Sergio Martínez-Beltrán, who covers the Capitol for the Texas Newsroom, said Slaton’s conduct came to the attention of his fellow lawmakers earlier this year.
“Last month, the Texas House held a vote on its proposed budget, but Representative Bryan Slayton was not in attendance that day. And that was interesting because Slaton had filed 27 amendments to the budget bill,” he said. “Our colleagues at the Texas Tribune broke the story that a complaint had been filed against Slaton over an inappropriate relationship” with his aide, initially referred to as an intern.
The issue was then taken up by the House Internal Investigations Committee, who contracted with a third party to conduct an investigation.
“They ended up coming out with a report recommending Slaton’s expulsion. This happened last weekend,” Martínez-Beltrán said. “The investigation found that Slaton gave alcohol [to the aide]. He also had sex with her while she was intoxicated. The committee said she couldn’t consent in that state. Also, according to the report, he tried to intimidate some of the witnesses and he hasn’t shown remorse to any of this.”
Despite Slaton’s resignation, the vote over his expulsion is still scheduled for Tuesday.
“Representative Andrew Murr, who is the chairman (of the investigations committee), posted on Facebook that under Texas law, Slaton is considered to be an officer of Texas until a successor is elected and takes the oath of office,” Martínez-Beltrán said. “He pretty much is trying to continue with this vote so then a special election can be scheduled.”

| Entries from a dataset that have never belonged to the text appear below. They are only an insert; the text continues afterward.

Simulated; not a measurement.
{"formula": "YNi5Sn2", "space_group": "Immm", "property": "relaxed structure and formation energy", "method": {"name": "r²SCAN", "program": "dft", "known_error": "On alloys and other crystals with few anions or none in our tests, it missed measured formation enthalpies by 0.05 eV per atom and volumes by 1.5% on average. Its competing phases and elements may have used any of our builds. Put on one zero, their energies agreed within 0.13 meV per atom in nine of ten, but about one magnetic run in fifty ended in another state."}, "notes": ["DFT took every step of the relaxation. No distortion of lower symmetry was looked for, except any that an order of spins or orbitals brings, so the crystal may be unstable against one.", "The values with spin–orbit coupling rest on a further run, with no atom moved. All the others leave it out.", "The hull is built from a list of measured and predicted phases of these elements, in the same method. Most of those were relaxed by a learned potential and then loosely by DFT, which in a few left the potential's cell as it was.", "In our tests the cohesive energies of 22 transition metals missed by 0.4 eV per atom on average, and a compound carries its elements' errors in proportion.", "The states at the Fermi level are averaged over about 0.1 eV.", "A label such as Ni1 counts that element's sites, in the structure's order.", "The formation energy is relative to hcp Y (ferromagnetic in r²SCAN, unlike the real metal; the moments lower that metal by about 40 meV per Y atom), ferromagnetic fcc Ni and grey Sn.", "Our list of phases has no other structure of this formula, so none was compared.", "r²SCAN puts grey tin, the reference for Sn, about 0.1 eV per atom too far below white tin, the metal (against the real difference in Mehl et al., arXiv:2010.07168). So a metal's formation energy can be about 0.1 eV too high for each Sn atom, as our fit to measured intermetallics also finds, with a wide scatter. That changes its energy above the hull only where elemental Sn is a competing phase."], "caution": "Some of these results are doubtful; see the notes after them.", "values": {"formation_energy_eV_per_atom": -0.215, "energy_above_hull_meV_per_atom": 132, "cohesive_energy_eV_per_atom": 4.45, "band_gap_eV": 0.0, "states_at_fermi_level_per_eV_per_atom": 0.81, "unenhanced_sommerfeld_coefficient_mJ_per_K2_per_mol_of_atoms": 1.91, "density_g_per_cm3": 8.13, "volume_Å3_per_atom": 15.82, "magnetic_order": "none", "formation_energy_with_spin_orbit_eV_per_atom": -0.215, "band_gap_with_spin_orbit_eV": 0.0, "states_at_fermi_level_with_spin_orbit_per_eV_per_atom": 0.81, "dimensions_of_bonding": 3, "is_polar": false, "nearest_neighbours_Å": {"Ni–Ni": 2.39, "Ni–Sn": 2.52, "Y–Ni": 2.99}, "neighbours": {"Y": "10 Ni (8 at 2.99 and 2 at 3.21 Å) and 4 Sn at 3.30 Å", "Ni1": "8 Ni at 2.52 Å, 2 Sn at 2.56 Å and 2 Y at 3.21 Å [cuboctahedron]", "Ni2": "4 Ni (1 at 2.39, 1 at 2.41 and 2 at 2.52 Å), 3 Sn (1 at 2.52 and 2 at 2.61 Å) and 2 Y at 2.99 Å", "Sn": "7 Ni (2 at 2.52, 1 at 2.56 and 4 at 2.61 Å) and 2 Y at 3.30 Å"}, "shortest_distances_of_other_pairs_Å": {"Sn–Sn": 3.72, "Y–Y": 3.73}, "lowest_mixture_of_other_formulas": [{"formula": "YNi5Sn", "space_group": "P6_3/mmc", "share_of_atoms": 0.547, "formation_energy_eV_per_atom": -0.329, "structure_is_by_analogy": true}, {"formula": "Ni3Sn2", "space_group": "Pnma", "share_of_atoms": 0.312, "formation_energy_eV_per_atom": -0.215, "structure_is_from": "the Materials Project"}, {"formula": "YNiSn", "space_group": "Pnma", "share_of_atoms": 0.141, "formation_energy_eV_per_atom": -0.708, "structure_is_from": "the Materials Project"}], "energy_above_that_mixture_meV_per_atom": 132, "lower_form_from_a_second_start": {"space_group": "Immm", "cell": {"a": 4.007, "b": 5.396, "c": 11.576}, "sites": [["Y", "2a", 0, 0, 0], ["Ni", "2d", 0.5, 0, 0.5], ["Ni", "8l", 0, 0.2179, 0.3939], ["Sn", "4j", 0.5, 0, 0.2796]]}}, "structure": {"cell": {"a": 3.731, "b": 6.427, "c": 10.558}, "sites": [["Y", "2a", 0, 0, 0], ["Ni", "2d", 0.5, 0, 0.5], ["Ni", "8l", 0, 0.1877, 0.3866], ["Sn", "4j", 0.5, 0, 0.2576]], "relaxed_in": "r²SCAN", "before_relaxation": {"source": "a calculated one from the Alexandria database", "space_group": "Immm", "cell": {"a": 3.717, "b": 6.454, "c": 10.841}, "sites": [["Y", "2a", 0, 0, 0], ["Ni", "2d", 0.5, 0, 0.5], ["Ni", "8l", 0, 0.1907, 0.3876], ["Sn", "4j", 0.5, 0, 0.2583]]}}, "notes_on_the_results": {"notes": ["Started from a learned potential's guess instead, DFT relaxes the crystal into another form, with space group Immm and 15.64 Å³ per atom, which is 16 meV per atom lower, and which the energy above the hull doesn't count.", "Neighbours in that form: Y has 10 Ni (2 at 2.70 and 8 at 2.80 Å). Ni1 has 2 Sn at 2.55 Å, 8 Ni at 2.63 Å and 2 Y at 2.70 Å. Ni2 has 5 Ni (4 at 2.35 to 2.63 and 1 at 3.04 Å), 3 Sn (1 at 2.52 and 2 at 2.67 Å) and 2 Y at 2.80 Å. Sn has 7 Ni (2 at 2.52, 1 at 2.55 and 4 at 2.67 Å). The shortest Sn–Sn distance is 3.43 Å and Y–Sn 3.71 Å.", "The other values and the later notes are of the crystal, and not of that form.", "No lower state came from starting with parallel or opposed spins."]}, "run_times": {"relaxation_and_ground_state": ["The learned potential PET-OMat, first guess at the structure, which DFT may not use (8 atoms): 9 s on 4 vCPUs (Intel Xeon).", "r²SCAN single point, 15 runs (8 atoms): from 10 s (243 k-points, light settings) to 31 s (240 k-points, spin-polarised, light settings) on 4 vCPUs (Intel Xeon), summing to 5.8 min.", "r²SCAN single point (16 atoms, 120 k-points, spin-polarised, light settings): 18 s on 16 vCPUs (Intel Xeon).", "r²SCAN relaxation, 2 runs (8 atoms, 4 steps): 7 s (320 k-points) and 17 s (300 k-points) on 16 vCPUs (Intel Xeon).", "r²SCAN relaxation (8 atoms, 120 k-points, 5 steps): 22 s on 4 vCPUs (Intel Xeon).", "r²SCAN single point with band energies (8 atoms, 432 k-points, bands at 281 k-points): 12 s on 16 vCPUs (Intel Xeon).", "r²SCAN single point with density of states (8 atoms, 135 k-points, 1,080-point k-mesh for the density of states): 32 s on 4 vCPUs (Intel Xeon).", "r²SCAN+SOC single point with density of states (8 atoms, 135 k-points, 1,080-point k-mesh for the density of states): 40 s on 16 vCPUs (Intel Xeon).", "Together these used 52 vCPU-minutes."]}}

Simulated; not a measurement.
{"material": "amorphous Si₅₇La₄₃ oxynitride with 12% N", "family": "silicate, aluminate and oxynitride glasses", "design": {"Al": 0, "Mg": 0, "Sr": 0, "La": 43, "Y": 0, "Sc": 0, "Ta": 0, "Ti": 0, "nitrogen": 12}, "nominal_atomic_percent": {"Si": 21.24, "La": 16.02, "O": 55.21, "N": 7.53}, "method": "One small cell of this glass, which a learned potential quenched from the melt. r²SCAN in the DFT code relaxed the atoms without spin, in a cell whose volume the potential had set, and HSE06 was run on the result. A gap lies between a cell's highest filled and lowest empty levels at Γ, so tail and defect states count. The formation energy is from the elements' crystals and O₂ and N₂ molecules, with no correction. The quench is many orders of magnitude faster than any real melt's, and the glass has no hydrogen or pores, so a deposited film may be denser or lighter. This composition may crystallise, unmix or lose nitrogen when it is really melted.", "check_against_measurements": "None of these values has been checked against measurements.", "atoms_in_the_cell": {"La": 12, "N": 6, "O": 43, "Si": 17}, "shows_crystalline_order": false, "formation_energy_ev_per_atom": -3.035, "r2scan_gap_ev": 3.906, "hse06_gap_ev": 4.914, "relaxation": {"converged": true, "steps": 7, "energy_change_ev": -0.148, "largest_force_left_ev_per_angstrom": 0.05}, "structure_from_the_learned_potential": {"cubic_cell_side_angstrom": 10.397, "positions_angstrom": {"La": [[2.674, 2.501, 9.342], [9.753, 2.355, 4.694], [10.384, 9.21, 10.005], [0.928, 6.165, 5.641], [4.24, 0.596, 1.903], [7.193, 0.769, 7.931], [3.851, 2.971, 5.473], [4.351, 8.251, 8.975], [9.609, 6.097, 1.782], [8.125, 9.711, 3.335], [7.657, 7.054, 7.226], [5.107, 5.512, 1.817]], "N": [[2.511, 6.362, 8.12], [4.332, 3.881, 7.785], [1.11, 8.396, 1.6], [7.48, 2.147, 9.902], [10.345, 0.452, 2.683], [5.611, 4.346, 10.21]], "O": [[2.292, 9.761, 3.565], [8.397, 8.352, 0.93], [7.77, 1.707, 3.53], [10.081, 8.447, 3.79], [7.205, 4.61, 7.997], [5.824, 7.355, 0.448], [4.611, 9.283, 4.609], [6.308, 9.681, 1.76], [9.562, 3.379, 8.777], [8.662, 10.297, 5.574], [5.207, 6.17, 7.968], [2.444, 7.727, 5.208], [0.711, 3.054, 2.469], [2.927, 6.659, 0.381], [9.429, 5.217, 6.913], [4.798, 1.709, 10.226], [1.138, 5.588, 3.125], [3.515, 9.154, 0.57], [9.76, 7.95, 6.56], [5.891, 8.831, 6.929], [7.145, 6.231, 5.304], [1.776, 4.434, 10.006], [6.641, 9.309, 9.471], [1.734, 10.3, 8.789], [1.488, 3.582, 4.798], [8.987, 4.594, 4.074], [3.591, 7.662, 2.735], [3.326, 3.951, 2.899], [8.381, 2.679, 6.586], [2.435, 1.732, 7.034], [3.41, 5.312, 5.793], [0.815, 10.235, 6.241], [3.423, 9.663, 6.95], [9.223, 9.943, 8.061], [5.109, 1.674, 3.843], [7.272, 6.014, 2.691], [10.076, 1.774, 0.324], [2.123, 1.343, 1.082], [8.921, 4.176, 0.83], [0.411, 6.805, 9.89], [6.048, 2.826, 1.811], [5.36, 0.933, 6.388], [6.359, 3.984, 4.118]], "Si": [[9.74, 9.561, 6.544], [3.698, 5.45, 7.357], [0.756, 9.36, 2.962], [1.803, 5.993, 9.617], [4.878, 9.817, 6.147], [5.648, 4.614, 8.579], [2.067, 0.178, 7.242], [6.055, 2.739, 0.156], [2.702, 7.981, 1.348], [1.756, 4.098, 3.242], [8.679, 3.952, 7.541], [8.951, 2.922, 10.239], [7.506, 5.234, 4.11], [0.636, 1.622, 1.66], [6.805, 8.653, 0.565], [3.233, 8.515, 4.127], [6.398, 2.509, 3.368]]}}, "structure_relaxed_by_dft": {"cubic_cell_side_angstrom": 10.397, "positions_angstrom": {"La": [[2.677, 2.537, 9.356], [9.722, 2.387, 4.719], [10.373, 9.273, 10.09], [0.907, 6.169, 5.597], [4.252, 0.624, 1.911], [7.206, 0.729, 7.902], [3.839, 2.966, 5.495], [4.363, 8.251, 8.99], [9.672, 6.097, 1.745], [8.122, 9.701, 3.325], [7.68, 7.026, 7.21], [5.105, 5.489, 1.815]], "N": [[2.483, 6.337, 8.085], [4.309, 3.88, 7.792], [1.153, 8.356, 1.588], [7.493, 2.153, 9.901], [10.342, 0.386, 2.571], [5.592, 4.329, 10.207]], "O": [[2.289, 9.76, 3.541], [8.38, 8.387, 0.932], [7.8, 1.743, 3.501], [10.078, 8.423, 3.735], [7.19, 4.609, 8.002], [5.843, 7.332, 0.449], [4.595, 9.306, 4.625], [6.289, 9.658, 1.798], [9.573, 3.446, 8.806], [8.687, 10.336, 5.584], [5.202, 6.173, 7.982], [2.436, 7.75, 5.206], [0.687, 3.023, 2.502], [2.945, 6.68, 0.34], [9.403, 5.233, 6.918], [4.812, 1.691, 10.226], [1.17, 5.56, 3.116], [3.565, 9.16, 0.594], [9.726, 7.913, 6.407], [5.899, 8.856, 6.938], [7.112, 6.275, 5.274], [1.755, 4.466, 10.031], [6.572, 9.346, 9.509], [1.745, 10.287, 8.824], [1.474, 3.576, 4.823], [9.004, 4.639, 4.127], [3.621, 7.652, 2.746], [3.315, 3.876, 2.906], [8.388, 2.671, 6.641], [2.413, 1.722, 7.04], [3.445, 5.312, 5.761], [0.813, 10.195, 6.29], [3.413, 9.648, 6.971], [9.187, 9.788, 8.054], [5.137, 1.691, 3.873], [7.286, 6.027, 2.679], [10.111, 1.818, 0.299], [2.138, 1.356, 1.092], [8.915, 4.18, 0.859], [0.394, 6.837, 9.855], [6.036, 2.821, 1.815], [5.327, 0.942, 6.413], [6.375, 4.002, 4.11]], "Si": [[9.735, 9.519, 6.524], [3.698, 5.458, 7.332], [0.765, 9.324, 2.92], [1.781, 6.014, 9.596], [4.859, 9.825, 6.17], [5.632, 4.62, 8.576], [2.063, 0.166, 7.274], [6.062, 2.729, 0.159], [2.746, 7.975, 1.344], [1.759, 4.065, 3.258], [8.675, 3.965, 7.566], [8.959, 2.948, 10.245], [7.514, 5.259, 4.097], [0.645, 1.627, 1.643], [6.784, 8.662, 0.581], [3.234, 8.522, 4.121], [6.412, 2.527, 3.373]]}}, "run_times": ["a learned potential's quench at 7 K/ps in LAMMPS, 4 melts to a run, 4 runs (400 atoms): 4,101 to 4,192 s each on 4 vCPUs (AMD EPYC).", "a learned potential's quench of 6 small cells in LAMMPS (78 atoms): 167 s on 4 vCPUs (AMD EPYC).", "r²SCAN relaxation, 6 runs (78 to 83 atoms): 25 to 54 s each on 16 vCPUs (AMD EPYC, Intel Xeon).", "r²SCAN single point, 6 runs (78 to 83 atoms): 7 to 11 s each on 16 vCPUs (AMD EPYC, Intel Xeon).", "HSE06 single point, 6 runs (78 to 83 atoms): 14 to 46 s each on 16 vCPUs (AMD EPYC, Intel Xeon)."]}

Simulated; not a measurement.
{"formula": "TlHgUCl6", "space_group": "P-31c", "property": "magnetic ground state among collinear orders", "method": {"name": "r²SCAN+rVV10", "program": "dft", "known_error": "On compounds of Ce, Yb and the actinides in our tests, it told rightly whether a magnet has a net moment or is an antiferromagnet in 29 of 41, and gave moments to 30 of 43 that have no magnetic order. Its competing phases and elements may have used any of our builds. Put on one zero, their energies agreed within 0.13 meV per atom in nine of ten, but about one magnetic run in fifty ended in another state."}, "notes": ["The moments are spins alone, and a site's is that within a sphere whose radius is about 0.4 of its atom's shortest bond.", "The values with spin–orbit coupling rest on a further run, with no atom moved and the spins started along c. All the others leave it out. A small change in an actinide's spin doesn't show that the coupling matters little.", "A partly filled 5f shell has several states in r²SCAN, and a calculation can end in one that is up to 0.1 eV per atom above the lowest, with another gap and another ranking of the magnetic orders. In our tests against measurement, r²SCAN bound uranium's fluorides and chlorides too strongly, by 0.06 to 0.24 eV per atom, and most at its highest valences.", "The moments on uranium are the spins alone, without the orbital moment, which opposes the spin and is usually as large or larger. The real moments on uranium, and their order, may be quite different, or they may vanish.", "r²SCAN puts the filled 5f levels of uranium too high and the empty ones too low, so the real gap may be much wider than r²SCAN's, as it was by 1.5 to 2 eV in our tests of three dioxides.", "With spin–orbit coupling a gap in r²SCAN+rVV10 is usually too narrow, so it needn't be nearer the real one than the gap without."], "caution": "Some of these results are doubtful; see the notes after them.", "values": {"magnetic_order": "antiferromagnetic", "kind_of_order_is_decided_in_this_method": true, "net_moment_μB_per_formula_unit": 0.0, "site_moments_μB": {"U": [1.15, -1.15], "Cl": [0.04, -0.04]}, "with_spin_orbit": {"sizes_of_spin_moments_μB": {"U": 1.04}}, "without_it_on_the_same_k_points": {"sizes_of_spin_moments_μB": {"U": 1.15}}, "list_of_orders": [{"order": "the ground state's order (spins opposed in 1/3 of the U–U pairs at 7.30 Å)", "energy_meV_per_magnetic_atom": -1.7}, {"order": "spins opposed in half of the U–U pairs at 7.30 Å", "energy_meV_per_magnetic_atom": -1.3}, {"order": "spins opposed in 2/3 of the U–U pairs at 7.30 Å", "energy_meV_per_magnetic_atom": -0.9}, {"order": "spins opposed in all of the U–U pairs at 7.30 Å", "energy_meV_per_magnetic_atom": -0.8}, {"order": "parallel spins", "energy_meV_per_magnetic_atom": 0}]}, "structure": {"cell": {"a": 7.901, "c": 11.397}, "sites": [["Tl", "2c", "1/3", "2/3", 0.25], ["Hg", "2b", 0, 0, 0], ["U", "2d", "2/3", "1/3", 0.25], ["Cl", "12i", 0.0646, 0.4066, 0.6236]], "relaxed_in": "r²SCAN+rVV10", "starting_structure": "a calculated one from the Alexandria database"}, "ground_state": {"method": "r²SCAN+rVV10", "program": "dft", "energy_above_hull_meV_per_atom": 122}, "notes_on_the_results": {"notes": ["By their coarse meshes of k-points, the list's energies can be several meV off.", "The crystal's relaxation moved far from the starting structure.", "The crystal's strongest bonds, judged by their lengths, formed layers before its relaxation, and now form a three-dimensional network.", "Spins are opposed in 1/3 of the U–U pairs at 7.30 Å and in 2/3 at 7.90 Å. The spins form (100) layers 2.3 to 4.6 Å apart, two up and two down. With its spins parallel, the net moment is 1.00 μB per formula unit, which counts the spin outside the spheres too. The spins lie 7.3 Å or more apart and hardly couple, so they would be paramagnetic at all but the lowest temperatures.", "This is the lowest state found from 11 collinear starts. The list's distances and energies, per U, are from rougher runs with fewer k-points, on the structure relaxed from parallel spins. With the full k-points, and relaxed only where that promised a gain, this state lies 1.7 meV per U below parallel spins. Relaxing this order promised next to no gain, so its structure is the one to which the parallel start relaxed. The list leaves out the state without moments, which lies at +670.", "The ground state's band edges weren't searched for again with spin–orbit coupling, so its gap with that may be too wide."]}}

The threshold to expel someone is pretty high, Martínez-Beltrán said: Two-thirds of the Texas House would have to vote in favor of the motion to expel.
“Political observers, they say that it has been nearly 100 years since a member was expelled. So it’s been a really, really long time. And this is an important moment,” Martínez-Beltrán said. “We’ve seen resignations in the past for other reasons, but I think this particular one with Slaton, it comes after this damning report that found him again, that he potentially violated state law and also violated his oath of office.”
Martínez-Beltrán said Slaton has been tight-lipped about his resignation.
“A few weeks ago when we started hearing about these rumors, Slaton’s lawyer called the allegations outrageous. But we haven’t heard anything from Slaton (since),” Martínez-Beltrán said. “In fact, we saw him last week at the Capitol, but we haven’t seen much of him, either.”
Clarification: This story has been updated to clarify the position of Slaton’s staffer. She is a legislative aide.